2020-21 Younes and Soraya Nazarian Equity & Justice Distinguished Lecture Series concludes with celebrated poet.
“There is no such thing ... as ‘writer’s block.’ It’s that you don’t know anything. So if you can’t write something it’s because you have not read enough,” asserted esteemed poet Nikki Giovanni in the final installment of the 2020-21 Younes and Soraya Nazarian Equity & Justice Distinguished Lecture Series celebrating “women revolutionaries.” Giovanni, author of over 30 works for both adults and children, has proven she has read and knows quite a lot, but she’s not finished yet: “Because there’s always something else to learn,” she acknowledged.

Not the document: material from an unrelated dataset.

DFT results

With DFT-PBEsol, we obtain for AlGa2P2Sb (Cm) (remark: doubtful) a reciprocal of the direction-averaged inverse hole effective mass of 0.184 mₑ.

Calculations on KRbTeSe (P3m1) with DFT-PBEsol (remark: doubtful: the gap is so narrow that the bands may be inverted) yield a reciprocal of the direction-averaged inverse hole effective mass of 1.155 mₑ.

Calculations on ordered Cs3TeSe0.5S0.5 (P3) with optB86b-vdW yield a reciprocal of the direction-averaged inverse hole effective mass of 1.351 mₑ.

The event began with Giovanni reading a selection of poems, many from her most recent collection “Make Me Rain.” Reflecting on these works, she shared thoughts on a range of topics: from the recent discovery of an ancient city in Egypt; to the “cowardly” insurrection at the Capitol on Jan. 6; to the influence of her contemporaries, Martin Luther King Jr., Rosa Parks, John Lewis and other leaders of the civil rights movement; to the potential for life on Mars. (Giovanni is a self-described “space freak.”)

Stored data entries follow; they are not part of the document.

Within rVV10, WMo2Te6 (C2/m) is found to have a N(E) within ~0.2 eV of E_F of 0.597 states/eV per atom.
Within HLE17, Ge7Si2C (R3m) is found to have a N(E) within ~0.2 eV of E_F of 0.063 states/eV per atom.
Within DFT (PBEsol), tetragonal PdCoMn2 (P4/mmm) is found to have a N(E) within ~0.2 eV of E_F of 0.619 states/eV per atom, a spin polarization near E_F of 58.20 % and a largest on-site spin moment of 3.431 μB.
Within r2SCAN meta-GGA, monoclinic ordered ScNbFeSi0.5Ge1.5 (Cm) (+1.5% biaxial strain in the (100) plane) is found to have a N(E) within ~0.2 eV of E_F of 0.660 states/eV per atom, an elastic strain energy of 5.792 meV atom⁻¹ and a direction-averaged in-plane stress σ_ip (positive for tension) of 3.794 GPa.
Within AM05, monoclinic SnY4Te4 (C2/m) (-0.75% biaxial strain in the (100) plane) is found to have a N(E) within ~0.2 eV of E_F of 0.134 states/eV per atom.
tetragonal GaCu4Y5 (P4/mmm) (+2.4% uniaxial strain along [001], other dimensions held) was studied in r2SCAN meta-GGA, where its N(E) within ~0.2 eV of E_F equals 0.603 states/eV per atom and its uniaxial tensile stress (negative in compression) equals 2.898 GPa.
monoclinic ordered Y2Sn0.5Ge0.5Se (P2/m) was studied in DFT-LDA, where its N(E) within ~0.2 eV of E_F equals 0.282 states/eV per atom.
orthorhombic PtNiSe2 (Pnnm) (on the lattice of NiPdSe2) was studied in vdW-DF2, where its N(E) within ~0.2 eV of E_F equals 0.566 states/eV per atom.
Fe5InAl4 (P4/mmm) was studied in DFT (PBEsol), where its N(E) within ~0.2 eV of E_F equals 1.119 states/eV per atom, its spin polarization near E_F equals -63.60 % and its largest on-site spin moment equals 2.008 μB.
monoclinic Rb2N2F (C2/m) (+1.2% shear strain between [001] and [010]) was studied in DFT (PBEsol), where its N(E) within ~0.2 eV of E_F equals 0.477 states/eV per atom, its elastic strain energy equals 0.120 meV atom⁻¹ and its shear stress τ equals 0.152 GPa.
Within r2SCAN meta-GGA, Fe (Fm-3m) (+1.5% uniaxial strain along [111]) is found to have a N(E) within ~0.2 eV of E_F of 0.825 states/eV per atom, an average band velocity magnitude at E_F of 4.409 10⁵ m/s and a spin polarization near E_F of -67.56 %.
hexagonal cobalt mononitride (P-6m2) was studied in HSE06 hybrid DFT, where its N(E) within ~0.2 eV of E_F equals 0.299 states/eV per atom and its average band velocity magnitude at E_F equals 6.577 10⁵ m/s.
Hg3SnSe2Te2 (P4mm) was studied in r2SCAN meta-GGA, where its N(E) within ~0.2 eV of E_F equals 0.381 states/eV per atom.
rhombohedral CuCo3TiTa (R3m) (+0.8% uniaxial strain along [0001]) was studied in r2SCAN meta-GGA, where its N(E) within ~0.2 eV of E_F equals 1.163 states/eV per atom, its elastic strain energy equals 0.861 meV atom⁻¹ and its uniaxial tensile stress (negative in compression) equals 2.519 GPa.
In6Ga2N (Fm-3m) was studied in HSE06 hybrid DFT (remark: doubtful), where its N(E) within ~0.2 eV of E_F equals 0.248 states/eV per atom.
Within DFT (PBEsol), orthorhombic Pd5V (Cmmm) (-0.8% biaxial strain in the (100) plane) is found to have a N(E) within ~0.2 eV of E_F of 1.021 states/eV per atom, a spin polarization near E_F of 23.86 %, a largest on-site spin moment of 0.503 μB, an elastic strain energy of 1.339 meV atom⁻¹ and a direction-averaged in-plane stress σ_ip (positive for tension) of -1.890 GPa.
Within r2SCAN meta-GGA, tetragonal ordered MnCo2Si0.5Ge0.5 (P4/mmm) (-2% biaxial strain in the (001) plane) is found to have a N(E) within ~0.2 eV of E_F of 0.281 states/eV per atom, a spin polarization near E_F of 94.41 %, a largest on-site spin moment of 3.274 μB, an elastic strain energy of 8.838 meV atom⁻¹ and a direction-averaged in-plane stress σ_ip (positive for tension) of -6.472 GPa.
orthorhombic Ni2PdRuB2 (Fmm2) (-2.4% biaxial strain in the (010) plane) was studied in r2SCAN meta-GGA (remark: doubtful: the average over energy may be far from the value at the Fermi level itself, and can even change the other way), where its N(E) within ~0.2 eV of E_F equals 0.413 states/eV per atom.
orthorhombic NiCoCr4B4 (Pmmm) (+2% biaxial strain in the (100) plane, other dimensions held) was studied in r2SCAN meta-GGA, where its N(E) within ~0.2 eV of E_F equals 0.667 states/eV per atom, its elastic strain energy equals 13.94 meV atom⁻¹ and its direction-averaged in-plane stress σ_ip (positive for tension) equals 12.33 GPa.
Within LAK, hexagonal Pd5Ba (P6/mmm) (on the lattice of BaAu5) is found to have a N(E) within ~0.2 eV of E_F of 1.020 states/eV per atom.
Within DFT (PBEsol), V7Mo2 (C2/m) (+0.75% biaxial strain in the (100) plane) is found to have a N(E) within ~0.2 eV of E_F of 1.337 states/eV per atom, an elastic strain energy of 1.463 meV atom⁻¹ and a direction-averaged in-plane stress σ_ip (positive for tension) of 2.493 GPa.
Within r²SCAN+SOC, orthorhombic SnGaIrCa (Cmc21) (at 0.5 GPa) is found to have a N(E) within ~0.2 eV of E_F of 0.441 states/eV per atom.
Within vdW-DF-cx, monoclinic Sn6AgNi2 (C2/m) is found to have a N(E) within ~0.2 eV of E_F of 0.453 states/eV per atom.
tetragonal CuPdZr2 (P4/mmm) (-1% uniaxial strain along [110]) was studied in DFT-LDA, where its N(E) within ~0.2 eV of E_F equals 1.124 states/eV per atom and its average band velocity magnitude at E_F equals 3.099 10⁵ m/s.
MoRh8 (I4/mmm) (-2% biaxial strain in the (001) plane) was studied in WC, where its N(E) within ~0.2 eV of E_F equals 1.017 states/eV per atom.
Within DFT-LDA, AgCu8 (R-3) (remark: doubtful) is found to have a N(E) within ~0.2 eV of E_F of 0.301 states/eV per atom.
Mg3YTe4 (Cmmm) was studied in DFT (PBEsol), where its N(E) within ~0.2 eV of E_F equals 0.361 states/eV per atom, its Hill-averaged shear modulus G_H equals 21.75 GPa, its polycrystalline Young's modulus (Hill) equals 56.85 GPa, its Voigt-Reuss-Hill Poisson ratio ν_VRH equals 0.307, its v_L (polycrystal) equals 3.877 km s⁻¹ and its polycrystalline transverse sound velocity equals 2.046 km s⁻¹.
Within HSE06 hybrid DFT, cubic NbTiSr2O6 (Fm-3m) is found to have a N(E) within ~0.2 eV of E_F of 0.165 states/eV per atom.
Within HSE06 hybrid DFT, orthorhombic NiPtCo2Ru4 (Amm2) (remark: doubtful: the cell isn't fully relaxed) is found to have a N(E) within ~0.2 eV of E_F of 0.456 states/eV per atom, a spin polarization near E_F of 0.33 % and a largest on-site spin moment of 2.235 μB.
Within AM05, orthorhombic In3Ni5 (Cmmm) (+1.6% biaxial strain in the (010) plane) is found to have a N(E) within ~0.2 eV of E_F of 0.597 states/eV per atom.
Within DFT (PBEsol), tetragonal ordered CaPd2As1.5Sb0.5 (P-4m2) is found to have a N(E) within ~0.2 eV of E_F of 0.477 states/eV per atom.
Within DFT (PBEsol), orthorhombic InPt2Y2 (Immm) (on the lattice of Y2Ni2In) is found to have a N(E) within ~0.2 eV of E_F of 0.648 states/eV per atom.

For the second half of the event, Equity & Justice Institute Founding Director Derric J. Johnson and Crossroads faculty Abby Chew and Hya Young—who is retiring after 30 years of teaching at Crossroads and to whom the event was dedicated—joined Giovanni in conversation. Giovanni praised Stacy Abrams and the Black Lives Matter movement as new thought leaders in the global fight for justice. She also expressed hope in the work of poets: “It’s our imagination and your students’ imagination that’s going to help change the world and make the world a better place.”
Middle and Upper School faculty incorporated Giovanni into their curriculum. In Advisory, Middle Schoolers listened to and read Giovanni’s poetry and then considered how they would write poems about themselves. For her ninth-grade class, Hya curated a selection of Giovanni’s works for her students and had them respond in journal entries. Isabelle Stillman’s sophomore class also wrote responses to Giovanni’s poetry and the event. Meanwhile, juniors in Abby’s class created films inspired by Giovanni’s poems.

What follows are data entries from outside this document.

DFT results

1. ZnCdS2 (space group R3m, rhombohedral), +1.12% shear strain between [11-20] and [1-100]: Stillinger-Weber (force field) energy relative to the unstrained cell 0.384 meV/atom, shear stress 0.475 GPa
2. InGaAl2O6 (space group Cm), -3% biaxial strain in the (010) plane: r2SCAN energy relative to the unstrained cell 21.58 meV/atom, mean in-plane stress, positive in tension -10.78 GPa
3. SnSiO4 (space group Cmmm, orthorhombic), -3% biaxial strain in the (001) plane: PBE+D3(BJ) energy relative to the unstrained cell 24.14 meV/atom, mean in-plane stress, positive in tension -13.26 GPa
4. Cd2SSe (space group Pm, monoclinic), -0.5% uniaxial strain along [100]: PET-MAD-S 1.6 (machine-learned potential) energy relative to the unstrained cell 0.096 meV/atom, uniaxial stress, positive in tension -0.228 GPa
5. Zr2PbBaO6 (space group Pmm2, orthorhombic), +1.5% biaxial strain in the (100) plane: MACE-MPA-0 (machine-learned potential) energy relative to the unstrained cell 5.106 meV/atom, mean in-plane stress, positive in tension 3.340 GPa
6. β-FeB (space group Pnma), +2.4% biaxial strain in the (100) plane, other dimensions held: PBE (remark: doubtful) energy relative to the unstrained cell 18.34 meV/atom
7. anti-Ruddlesden-Popper Ba4Sb2O (space group I4/mmm, tetragonal), -1.5% uniaxial strain along [110]: r2SCAN energy relative to the unstrained cell 1.772 meV/atom, uniaxial stress, positive in tension -0.976 GPa
8. Sn3TiS4Te4 (space group C2/m, monoclinic), +1.8% shear strain between [100] and [010]: MACE-MPA-0 (machine-learned potential) energy relative to the unstrained cell 0.383 meV/atom, shear stress 0.238 GPa
9. Sn2Hf2S7Se (space group Cm, monoclinic), +2% biaxial strain in the (001) plane: SevenNet-0 (machine-learned potential) energy relative to the unstrained cell 4.251 meV/atom, mean in-plane stress, positive in tension 1.373 GPa
10. Al2Ga3InN6 (space group P3m1, trigonal), +2% biaxial strain in the (11-20) plane: PET-MAD-S 1.6 (machine-learned potential) energy relative to the unstrained cell 10.75 meV/atom, mean in-plane stress, positive in tension 7.254 GPa
11. Ga8In2As5Sb5 (space group Cm, monoclinic), -1% biaxial strain in the (001) plane: PET-OMat-S (machine-learned potential) energy relative to the unstrained cell 1.714 meV/atom, mean in-plane stress, positive in tension -0.987 GPa
12. defect chalcopyrite zinc indium telluride, +1% biaxial strain in the (001) plane: LDA energy relative to the unstrained cell 0.934 meV/atom, mean in-plane stress, positive in tension 0.478 GPa
13. 8H-carborundum (space group P63mc, hexagonal), -0.75% uniaxial strain along [11-20]: MACE-MPA-0+D3(BJ) (machine-learned potential) energy relative to the unstrained cell 0.746 meV/atom, uniaxial stress, positive in tension -3.094 GPa
14. GaAlIn2As4 (space group Pm, monoclinic), +1% uniaxial strain along [100]: SevenNet-l3i5 (machine-learned potential) energy relative to the unstrained cell 0.564 meV/atom, uniaxial stress, positive in tension 0.688 GPa
15. Au2Cs2Br3Cl3 (space group Fmm2, orthorhombic), -3.6% biaxial strain in the (100) plane, other dimensions held: PBE (remark: doubtful) energy relative to the unstrained cell 8.950 meV/atom
16. InGaAlN3 (space group P3m1), -1.5% biaxial strain in the (0001) plane: PBEsol energy relative to the unstrained cell 6.290 meV/atom, mean in-plane stress, positive in tension -5.410 GPa
17. anti-NiAs-type niobium mononitride, +2% uniaxial strain along [0001]: MACE-MPA-0 (machine-learned potential) energy relative to the unstrained cell 5.818 meV/atom, uniaxial stress, positive in tension 8.659 GPa
18. TiZrBa2O6 (space group Fm-3m, cubic), -1.5% uniaxial strain along [111]: CHGNet 0.3.0 (machine-learned potential) energy relative to the unstrained cell 1.839 meV/atom, uniaxial stress, positive in tension -2.727 GPa
19. ZnAuMn2 (space group P4/mmm, tetragonal), +0.75% uniaxial strain along [110]: SevenNet-0 (machine-learned potential) (remark: not the ground state) energy relative to the unstrained cell 0.225 meV/atom, uniaxial stress, positive in tension 0.608 GPa
20. cubic perovskite potassium magnesium trifluoride (space group Pm-3m, cubic), +2.4% biaxial strain in the (001) plane: PBE energy relative to the unstrained cell 5.275 meV/atom, mean in-plane stress, positive in tension 2.940 GPa
21. Mg3ZnO4 (space group C2/m), -1.2% biaxial strain in the (001) plane: PBEsol energy relative to the unstrained cell 3.164 meV/atom, mean in-plane stress, positive in tension -4.295 GPa
22. Ti2CaBaO6 (space group P4/mmm, tetragonal), +2.25% shear strain between [110] and [001]: PBEsol energy relative to the unstrained cell 1.725 meV/atom, shear stress 2.077 GPa
23. SrTiO3 (strontium titanium oxide) (space group R3m, rhombohedral), +0.75% biaxial strain in the (11-20) plane: rev-vdW-DF2 energy relative to the unstrained cell 1.297 meV/atom, mean in-plane stress, positive in tension 2.239 GPa
24. Sn3ZrS8, freestanding sheet, +1.5% uniaxial strain in its plane, at right angles to a shortest lattice vector: MACE-MPA-0 (machine-learned potential) energy relative to the unstrained cell 1.749 meV/atom, uniaxial stress, positive in tension 0.920 N/m
25. Al3As2PO12 (space group C2, monoclinic), -0.8% uniaxial strain along [001]: CHGNet 0.3.0 (machine-learned potential) energy relative to the unstrained cell 0.135 meV/atom, uniaxial stress, positive in tension -0.368 GPa
26. anatase titania, -0.75% uniaxial strain along [001]: PBE energy relative to the unstrained cell 0.267 meV/atom, uniaxial stress, positive in tension -0.799 GPa
27. Mg2GeZnS4 (space group P4mm), +1.5% shear strain between [100] and [001]: PET-OMAD-S (machine-learned potential) energy relative to the unstrained cell 0.505 meV/atom, shear stress 0.616 GPa
28. ZrSn3C4 (space group P-43m), +1.5% uniaxial strain along [001], other dimensions held: SevenNet-0 (machine-learned potential) energy relative to the unstrained cell 2.306 meV/atom, uniaxial stress, positive in tension 2.974 GPa
29. TlScS2 (space group P63/mmc, hexagonal), +1% biaxial strain in the (10-10) plane: PBEsol energy relative to the unstrained cell 1.587 meV/atom, mean in-plane stress, positive in tension 1.131 GPa
30. ZnO (zinc(II) oxide), +3% biaxial strain in the (0001) plane, other dimensions held: PBEsol energy relative to the unstrained cell 17.85 meV/atom, mean in-plane stress, positive in tension 8.799 GPa
31. Ti2ZrBa3O9 (space group Cmm2, orthorhombic), +0.8% biaxial strain in the (100) plane: rigid-ion Morse (force field) (remark: doubtful) energy relative to the unstrained cell 1.812 meV/atom, mean in-plane stress, positive in tension 2.677 GPa
32. Cd3MgS4 (space group R3m, rhombohedral), +0.8% uniaxial strain along [0001]: MACE-MPA-0 (machine-learned potential) energy relative to the unstrained cell 0.324 meV/atom, uniaxial stress, positive in tension 0.518 GPa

“There were a lot of inspirational moments during the event,” reflected Lauren Morris, a ninth grader in Hya’s class. “But I especially liked the advice she gave about how listening to music and reading are really helpful to those who aspire to be poets and how doing those things can fuel your imagination.”
“Throughout Giovanni’s storytelling, I noticed how much beauty she is able to see in life,” added sophomore Mila Levit. “I feel so privileged to have had the opportunity to hear Giovanni speak and will carry the lessons which she taught me throughout my academic career.”